How Early Childhood Reading Helps Prepare Kids For School

We all want the children in our society to succeed and grow in their knowledge. One of the most important ways to facilitate this eventual success is to encourage these children to read. More and more research has shown how crucial early childhood reading and literacy is to both a child’s academic career and to their achievements in life in general.

Children learn at a significantly faster pace during the first six years of their lives than they do during any other time; this part of childhood must be taken advantage of to ensure that a child is able to learn as much as possible. Reading with children helps to develop their brains and strengthen their neurological connections, helping them gain more knowledge than their illiterate counterparts. Even children who are too young to read can benefit from the language skills that are instilled in them in their early childhood, as this will eventually lead to higher literate proficiency.

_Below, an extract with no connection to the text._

When O<sub>16</sub>RhZn<sub>7</sub> (P-1) is calculated with HSE, the calculated band gap is 2.52 eV.
We ran r²SCAN on Nb<sub>6</sub>Ta<sub>3</sub>Ti (P2<sub>1</sub>/m) and found that its calculated band gap is 0.00 eV.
Simulation summary

Within DFT (LDA), PtPd₃Te₅Se₃ [P1] (remark: doubtful: it includes the strain energy of another functional's geometry) is found to have a ΔE_mix vs. C2/m PtPd₃Te₈ and C2/m PtPd₃Se₈ of 5.487 meV per atom.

In the classroom, children who have better language and literacy skills have been shown to have higher grades than their peers, not only in reading and writing, but in every subject. This success helps children to become more confident, which can aid them in their social lives as well. Confident children are better able to approach their classmates, and their advanced linguistic skills help them to express themselves more clearly.

Having these literacy skills also means that children are better able to comprehend what they read; this comprehension allows children to recognize key points of whatever they read, and therefore become more effective when studying. This, in turn, leads to higher grades and a higher rate of success in the classroom. Literate children also have longer attention spans, allowing them to absorb more of what their teachers are discussing. Literature sparks curiosity in children as well, encouraging them to explore the world around them and to gain knowledge. This curiosity sparks imagination and creativity in young children, both of which are beneficial to a child’s success.

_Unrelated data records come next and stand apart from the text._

wurtzite GaN in P63mc, Be on Ga's site next to O on N's site, charge 0, C3v symmetry by HSE06 at r2SCAN's lattice -> ⟨d(Be–N)⟩ over 3 N neighbors of the defect Be 1.734 Å, ⟨d(O–Ga)⟩ over 3 Ga neighbors of the defect O 1.948 Å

{"compound": "CdGaBO4", "space_group": "I-4, #82", "method": "r2SCAN meta-GGA", "calculated bandgap [eV]": 2.71}
{"compound": "CrRuO4", "space_group": "Cmmm", "method": "r2SCAN meta-GGA", "maximum local magnetic moment [μ_B]": 1.95, "saturation magnetization [T]": 0.03, "spin polarization ratio at the Fermi energy (absolute value) [%]": 64}
{"compound": "Re4P", "space_group": "P63/mmc, #194", "method": "DFT (PBE)", "ρ [g/cm^3]": 17.86, "formation energy with respect to competing phases [meV atom⁻¹]": 98, "cohesive energy [eV/atom]": 7.05, "total DOS at the Fermi energy [per eV per atom]": 0.73}
{"compound": "Ba2Sr(PO4)2", "space_group": "R-3m, #166", "method": "HSE06 hybrid DFT", "calculated minimum direct energy gap [eV]": 7.28}
{"compound": "K2NiIrO6", "space_group": "C2/m", "method": "r2SCAN+U", "ρ [g/cm^3]": 4.82, "formation energy with respect to competing phases [meV atom⁻¹]": 61}
{"compound": "NaCaSi4", "space_group": "I-4m2, #119", "method": "r2SCAN meta-GGA", "cell volume per atom [Å³/atom]": 19.9}
{"compound": "Ba2TmBiO6", "space_group": "C2/m, #12", "method": "DFT (PBE)", "cell volume per atom [Å³/atom]": 16.0}
{"compound": "lithium tetrafluoroborate", "space_group": "I41/amd, #141", "method": "r2SCAN meta-GGA", "calculated minimum direct energy gap [eV]": 10.12}
{"compound": "lanthanum copper oxytelluride", "space_group": "P4/nmm, #129", "method": "r2SCAN meta-GGA", "cell volume per atom [Å³/atom]": 20.5}
{"compound": "NaSr2LaTe4", "space_group": "P2/m, #10", "method": "r2SCAN meta-GGA", "ρ [g/cm^3]": 4.87, "formation energy with respect to competing phases [meV atom⁻¹]": 25, "cohesive energy [eV/atom]": 4.04}
{"compound": "CrSiO2F2", "space_group": "Cmcm, #63", "method": "r2SCAN+rVV10", "net magnetic moment μ [μ_B/atom]": 0.00}
{"compound": "Hf3Pt3Sb4", "space_group": "I-43d, #220", "method": "r2SCAN meta-GGA", "calculated bandgap [eV]": 0.98}
{"compound": "Pt3BrCl5", "space_group": "C2/m, #12", "method": "r2SCAN+rVV10", "ρ [g/cm^3]": 6.48, "cohesive energy [eV/atom]": 3.46}
{"compound": "SrBe2P2", "space_group": "I4/mmm, #139", "method": "r2SCAN+rVV10", "E_form [eV/atom]": -0.85}
{"compound": "Gd2MoO6", "space_group": "Ccce, #68", "method": "DFT (PBE)", "net magnetic moment μ [μ_B/atom]": 0.00}
{"compound": "CrTeO3", "space_group": "Pnma, #62", "method": "r2SCAN+U", "cell volume per atom [Å³/atom]": 13.2}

Children who have not developed the ability to read from a young age are more likely to struggle in the classroom. This difficulty often persists through much, if not all, of their school career. And since all of the key aspects of a child’s development are interdependent, struggling academically from a young age can lead to difficulties in the child’s social, physical, and linguistic skills. These can all have major impacts on a child’s life, and prevent them from reaching their full potential.

It is extremely vital for everybody to assist children in developing their language and reading skills. The effort you put into helping children at this crucial time in their lives will have extremely powerful impacts down the road, leading to a more successful time in school, and eventually a more successful life.